A room inside the newly reopened Yushukan museum at Tokyo's controversial Yasukuni Shrine might more appropriately be called the crying room. Here, people come to read messages to loved ones from fallen soldiers.
 
Some are hastily written notes sent by kamikaze suicide pilots before their final mission and others are longer, more thoughtful, letters to family. All are heavily soaked with sentiment and sacrifice.
 
Reading one display, which tells the story of Saitama mother Fukuko Fujii, a middle-aged woman dabs her tears with a handkerchief. In 1943, Fujii threw herself and her two children into the Arakawa river, to free her husband of the worry of caring for his family and enable him to fulfill his dream of becoming a kamikaze pilot.
 
The woman, and what presumably was her youngest baby, a ball of cuteness, are pictured in a display photograph. "She was so brave,'' said the sobbing woman's husband. "The story fills my heart and fills my eyes.''
 
In normal times, Fujii would be considered a double child murderer, but in the context of wartime Japan her's was an inspiring tale of sacrificial gallantry.
 
Teaching context is what the Yushukan museum is all about. "Young people learn that we fought against the Americans, but they learn only one side: that Japan was bad,'' said Yasuhira Noda, the head of the museum and Shinto priest at Yasukuni Shrine. Reopened in July after a 4 billion yen makeover, the museum now has twice as much space to explain the nationalist side of the war story. Gone are the dull displays of the old museum. Kept are artillery, the bric-a-brac of war and Emperor Showa's military uniform. Introduced are a reconstructed Mitsubishi Zero 52 fighter plane and video footage of World War II combat. Visiting war veterans sometimes gather and sing along with the war songs in the footage.
 
Extensive English-language explanations accompany the exhibits.

* Exercise goal
According to the article on the Yushukan museum, how much did the makeover cost that preceded its reopening in July?

* Stored data
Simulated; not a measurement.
{"formula": "BaH2", "space_group": "Pnma", "property": "relaxed structure and ground state", "method": {"name": "vdW-DF3-opt2", "program": "VASP 6.6.1", "in_general": "The crystal is relaxed with density functional theory in VASP, a plane-wave PAW code, using vdW-DF3-opt2, a nonlocal van der Waals functional, with spin. DFT starts from a learned potential's guess (PET-MAD or PET-OMat) where that lies near the starting structure, and from the starting structure too where the guess goes far. A few collinear magnetic orders are tried wherever a moment survives, and the relaxation keeps the starting symmetry unless such an order lowers it. All this is at 0 K, for perfectly ordered crystals, without zero-point energy, spin–orbit coupling or a Hubbard U. VASP gives the energies, forces and stresses, and our own optimiser moves the atoms and the cell, with the stress corrected for the finite cutoff."}, "values": {"volume_Å3_per_atom": 17.96, "density_g_per_cm3": 4.29, "formation_energy_eV_per_atom": -0.608, "band_gap_eV": 2.78, "least_direct_gap_eV": 3.34, "magnetic_order": "none"}, "structure": {"cell": {"a": 6.72, "b": 4.115, "c": 7.796}, "sites": [["Ba", "4c", 0.2399, 0.25, 0.1133], ["H", "4c", 0.3537, 0.25, 0.429], ["H", "4c", 0.4711, 0.25, 0.8173]], "relaxed_in": "vdW-DF3-opt2", "starting_structure": "a measured one from the Crystallography Open Database", "before_relaxation": {"space_group": "Pnma", "cell": {"a": 6.792, "b": 4.168, "c": 7.858}, "sites": [["Ba", "4c", 0.2397, 0.25, 0.1114], ["H", "4c", 0.354, 0.25, 0.4135], ["H", "4c", 0.457, 0.25, 0.826]]}}, "measured": ["Measured at an unlisted temperature: a = 6.792 Å, b = 4.168 Å and c = 7.858 Å (Zeitschrift für Kristallographie 209, 458, 1994; COD 8103886). The relaxed volume is 3.1% smaller. In the measured cell, the relaxed fractional coordinates put every atom but H within 0.02 Å of its measured place, and every H within 0.13 Å. A measured place of H is often rough, above all where it was found with X-rays, which hardly see H and put it too near the atom that it is bonded to."], "notes_on_the_results": {"notes": ["Relaxed BaH₂: space group Pnma, 12 atoms in the primitive cell, 17.96 Å³ per atom, 4.29 g/cm³", "Neighbours: Ba has 9 H at 2.58 to 2.96 Å. H1 has 4 Ba (1 at 2.58, 2 at 2.59 and 1 at 2.62 Å). H2 has 5 Ba (1 at 2.78, 2 at 2.88 and 2 at 2.96 Å). The shortest Ba–Ba distance is 3.98 Å.", "Formation energy: −0.608 eV per atom, from bcc Ba (space group Im-3m) and H₂ molecules.", "Magnetism: no moments survive from a start with parallel spins.", "Band gap (vdW-DF3-opt2): 2.78 eV, indirect, from a point near k = (0.3, 0, 0) to a point near k = (0.4, 0.33, 0). The least direct gap is 3.34 eV, at a point near k = (0.4, 0.33, 0). Here k is in the reciprocal axes of the conventional cell."]}, "run_times": {"this_calculation": ["VASP, vdW-DF3-opt2 single point, 2 runs (12 atoms): 40 s (24 k-points, spin-polarised, light settings) and 50 s (90 k-points) on 16 vCPUs.", "The learned potential PET-OMat, finite-difference Hessian to precondition DFT's relaxation (12 atoms): 8 s on 4 vCPUs (Intel Xeon).", "VASP, vdW-DF3-opt2 relaxation (12 atoms, 24 k-points, 4 steps): 86 s on 16 vCPUs (AMD EPYC).", "VASP, vdW-DF3-opt2 single point with band energies (12 atoms, 54 k-points, bands at 136 k-points): 85 s on 16 vCPUs (Intel Xeon).", "Together these used 70 vCPU-minutes."]}}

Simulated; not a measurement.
{"formula": "CaC2", "space_group": "Immm", "property": "spin–orbit splittings at the band edges", "method": {"name": "r²SCAN with spin–orbit coupling", "program": "dft", "known_error": "In our tests on 11 semiconductors with no atom heavier than tellurium, r²SCAN's split-off energies were typically 5% under the measured ones (in Carrier and Wei, arXiv:cond-mat/0403409), while its gaps are usually too narrow, and its spin splittings have had only one test against measurement (Sakano et al., arXiv:1205.3005)."}, "notes": ["The bands, and so the gap, were made self-consistent with spin–orbit coupling, with no atom moved.", "The crystal has an inversion, which with time reversal keeps every level twofold, so no band's spins are split.", "Coordinates of k are in the reciprocal axes of the conventional cell.", "The remaining notes are on the crystal's structure and ground state.", "The gap in r²SCAN is typically 20 to 30% too narrow, by our tests."], "values": {"r²SCAN_gap_without_the_coupling_eV": 2.75, "r²SCAN_gap_with_the_coupling_eV": 2.75, "valence_top_at": "near k = (0, 0.53, 0)", "conduction_bottom_at": "Γ", "valence_spin_splitting_meV": 0, "valence_spin_splitting_coefficient_α_eV_Å": 0, "conduction_spin_splitting_meV": 0, "conduction_spin_splitting_coefficient_α_eV_Å": 0}, "structure": {"cell": {"a": 3.779, "b": 4.87, "c": 5.33}, "sites": [["Ca", "2a", 0, 0, 0], ["C", "4h", 0, 0.1282, 0.5]], "relaxed_in": "r²SCAN", "starting_structure": "a calculated one from the Materials Project"}, "ground_state": {"method": "r²SCAN", "program": "dft", "energy_above_hull_meV_per_atom": 97, "magnetic_order": "none"}, "notes_on_the_results": {"notes": ["Without the coupling, neither edge is a threefold level that lies clear of the other bands, so no split-off energy is given.", "The remaining notes are on the crystal's structure and ground state.", "Another structure of this formula, one from the Materials Project in space group C2/c, lies 7 meV per atom below the crystal."]}, "run_times": {"this_property": ["r²SCAN+SOC single point with band energies (3 atoms, 192 k-points, with a search for the band edges over many further k-points): 8 s on 4 vCPUs (AMD EPYC)."]}}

* Result
4 billion yen